Mullins grew up in the village of Ghent, NY, located in the Hudson Valley, and developed his passion for science at the State University of New York-Oneonta, where he earned a B.S. in geology in 1973. He would go on to receive an M.S. at Duke University in 1975 and Ph.D. at the University of North Carolina (Chapel Hill) in 1978.
In 1977 Mullins accepted a tenure-track assistant professorship in marine geology at the California State University system’s consortium Moss Landing Marine Laboratory on Monterey Bay. There, he diversified scientifically, to work on low-oxygen marine environments, coral reefs, lagoons, and estuarine systems in many different parts of the world.
Mullins joined Syracuse University’s geology department (now the Department of Earth and Environmental Sciences) in 1983 with a goal to strengthen the research and graduate teaching profile of that department and A&S. He received extensive NSF and ACS/PRF external funding. As a graduate student mentor, Mullins’ colleagues say he demonstrated a distinctive blend of rigor and personal supportiveness. He was awarded the 1997 College of Arts and Sciences’ William Wasserstrom Prize for Excellence in Graduate Teaching, recognizing a “distinguished scholar whose work is characterized by its originality and distinctive character.”
As Editor-in-Chief of the premier journal Geology (1990-1995), Mullins strongly influenced the publication of scientific discoveries – including publishing the paper by Alan Hillebrand et al. documenting the find of the Chicxulub Crater – the record of the Cretaceous-Paleogene impact that triggered rapid extinctions of dinosaurs and numerous other groups.

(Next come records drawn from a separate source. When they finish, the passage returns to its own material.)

First-principles data

orthorhombic MnCo (space group Pmma) was studied in r²SCAN, where its volume equals 10 Å³ per atom.

tetragonal CsTaAs₂ (space group I4̄2d) was studied in HSE06, where its formation energy equals -0.3 eV per atom.

orthorhombic ordered Ta₀.₂₅Nb₀.₇₅Mo (space group Pmmm) was studied in GGA-PBEsol, where its density of states within about 0.2 eV of the Fermi level equals 0.593 states/eV per atom, its shear modulus (Hill average) equals 88.45 GPa, its Young's modulus (Hill average) equals 235.9 GPa, its Poisson's ratio (Hill average) equals 0.334, its longitudinal speed of sound in a polycrystal equals 5.744 km/s and its transverse speed of sound in a polycrystal equals 2.869 km/s.

Within HSE06+D3(BJ), Zr2PSe2 (space group C2/m) is found to have a volume of 21 Å³ per atom.

Within LDA, orthorhombic InGa₃P₂Sb₂ (space group Amm2) is found to have a formation energy of -0.2 eV per atom.

Within r²SCAN, MoPd3 (space group I4/mmm) is found to have an elastic Debye temperature of 386.5 K.

Within EAM (force field), trigonal Ti₂AgAl₃ (space group P3m1) is found to have a lowest optical phonon at the zone centre (negative if imaginary) of 36.16 cm⁻¹.

rhombohedral MgSiO₃ (space group R3c) was studied in rMS-RPBEl, where its formation energy equals -2.5 eV per atom. Experiment gives MgSiO3 (enstatite, Pbca) a formation enthalpy of -1545.6 kJ/mol, or -3.2038 eV/atom (298.15 K).

Within BEEF-vdW, monoclinic Mg₂Zn₂SeS₃ (space group C2) is found to have a theoretical band gap of 2.5 eV.

Within r²SCAN, cubic CaMgScIn (space group F4̄3m) is found to have a lattice constant a of 7.397 Å, a density of 3.679 g/cm³ and a mean distance to the nearest neighbour of 3.203 Å.

rhombohedral K₂LiP (space group R3m) was studied in GGA-PBEsol, where its shear modulus (Hill average) equals 5.70 GPa, its Young's modulus (Hill average) equals 13.69 GPa, its elastic constant C11 equals 40.22 GPa, its elastic constant C12 equals 10.83 GPa, its elastic constant C13 equals 5.13 GPa and its elastic constant C33 equals 2.01 GPa.

orthorhombic MgInNO (space group Pmc2₁) was studied in r2SCANh, where its theoretical band gap equals 1.7 eV.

| crystal | space group | system | theory | remark | result |
|---|---|---|---|---|---|
| ordered Ta₀.₅Nb₀.₅Ru | #123 | - | rSCAN | - | DOS within ~0.2 eV of EF 0.811 states/eV per atom; average vF 4.222 10⁵ m/s |
| Mg4Pt3AuGa2 | C2 | - | PBEsol | - | volume 17.6 A^3/atom |
| Sc4Zn3AgSn4 | Imm2 | - | r²SCAN | - | DOS within ~0.4 eV of EF 0.402 states/eV per atom |
| AgAuPdSn₂ | #156 | fixed PdAuCuSn₂ cell | r²SCAN | - | ⟨dNN⟩ 2.676 angstrom; average of the 11 shortest interatomic distances from the Ag site 2.839 angstrom |
| chlorine (Cl) | #64 | external pressure of 4 GPa | HISS | - | calculated minimum vertical band gap 5.056 eV |
| Ag₃NbTaW | #6 | - | BLYP | doubtful: it includes the strain energy of another functional's geometry | E_form 0.49 eV atom⁻¹ |
| ordered Cd₀.₂Zn₀.₈O | #160 | - | HSE06 | - | calculated electronic band gap 1.68 eV |
| corundum-type dimanganese trioxide | - | - | HSE06 | - | magnetic moment 1.60 μB/atom |
| Cl₆InK₂Li | #164 | - | PBEsol+D3 | - | mh* (harmonic average over directions) 1.586 m_0 |
| MgScTi | #156 | - | LDA | - | DOS within ~0.2 eV of EF 1.123 states/eV per atom; average vF 1.581 10⁵ m/s |
| Ca₃S₂Te | #164 | -0.75% (0001) biaxial strain | PBEsol | - | minimum optical phonon frequency ω_min at the Γ point (imaginary modes negative) 96.67 cm-1; mean κ_lat (T = 300 K) 6.188 W/(m K); lattice thermal conductivity perpendicular to the c axis at room temperature 6.546 W/(m K); c-axis κ_lat at room temperature 5.473 W/(m K); average lattice thermal conductivity of the isotopically pure crystal at room temperature 6.375 W/(m K) |
| C₂CrMoTaV | #99 | - | r²SCAN | without LO-TO splitting | highest Γ-point phonon frequency 704 cm-1 |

bare Mo(110) versus amorphous Ta2O5 with 4.7 OH per nm², initial uptake of MoO2Cl2 with no inhibitor, precursor at 10 Pa by transition-state theory on rev-vdW-DF2//r²SCAN+rVV10 (no better than guessing on published processes) (remark: this method missed its lab check on sticking probabilities; first steps on ideal surfaces, not a film's selectivity; one patch of a glass that a learned potential made; the slab has a lower form; this approach missed its lab check on selectivity; uptake on Mo(110) may be too high; uptake on Ta2O5 may be too high) → log10 of the uptake selectivity for Mo(110) over Ta2O5 (ratio of rates) at 250 °C 0.0, log10 of the uptake selectivity for Mo(110) over Ta2O5 (ratio of rates) at 400 °C 0.0, log10 of the uptake selectivity for Mo(110) over Ta2O5 (ratio of rates) at 550 °C 0.3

Calculated properties

formula; space group; functional; computed band gap [eV]
Ti2MoNi intermetallic; P4/mmm; PBEsol; 0.00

DFT results

* tetragonal La₃Sb₄SrTe₄ (space group No. 99): r2SCAN+rVV10 field gradient Vzz at Sb -47.10 10²¹ V/m², asymmetry η of the gradient at Sb 0.03, frequency of ¹²¹Sb's highest NQR line 185.5 MHz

Calculated properties

transition-state theory on rev-vdW-DF2//r²SCAN+rVV10 (no better than guessing on published processes) gives the initial uptake of Mo(CO)6 after the inhibitor CF3COOH (100 Pa; a full layer wherever it stays) on pair of bare Mo(110) and, as its reference, amorphous SiO2 with 4.1 OH/nm² (precursor at 10 Pa) (remark: this method missed its lab check on sticking probabilities; first steps on ideal surfaces, not a film's selectivity; one patch of a glass that a learned potential made; the limits are for a further step that takes 1 s or no time; the slab has a lower form; this approach missed its lab check on selectivity; uptake on Mo(110) is rough) a lower bound on log10(r_uptake on Mo(110) / r_uptake on SiO2) at 150 °C of -9.9, a lower bound on log10(r_uptake on Mo(110) / r_uptake on SiO2) at 250 °C of -10.8, a lower bound on log10(r_uptake on Mo(110) / r_uptake on SiO2) at 350 °C of -11.5, a log10(uptake rate on Mo(110) / uptake rate on SiO2) at 150 °C, upper limit of -6.0, a log10(uptake rate on Mo(110) / uptake rate on SiO2) at 250 °C, upper limit of -5.5 and a log10(uptake rate on Mo(110) / uptake rate on SiO2) at 350 °C, upper limit of -5.1.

For his editorial leadership to the geological sciences, the Geological Society of America honored Hank with its 1995 Distinguished Service Award.
Mullins retired from Syracuse University in 2011, although he continued writing, publishing Will Population + Technology = Armageddon? that year, and two books in 2014 exploring earth-sciences themes for the general public: The Simple Science of Global Climate Change; Knowledge for Non-Scientists and Is Gaia God: A Personal Journey.
In memory of Hank Mullins, gifts can be made to the following: Syracuse University Department of Earth and Environmental Sciences (mark checks “Hank Mullins Student Support-Earth Sciences”); or the Parkinson’s Foundation.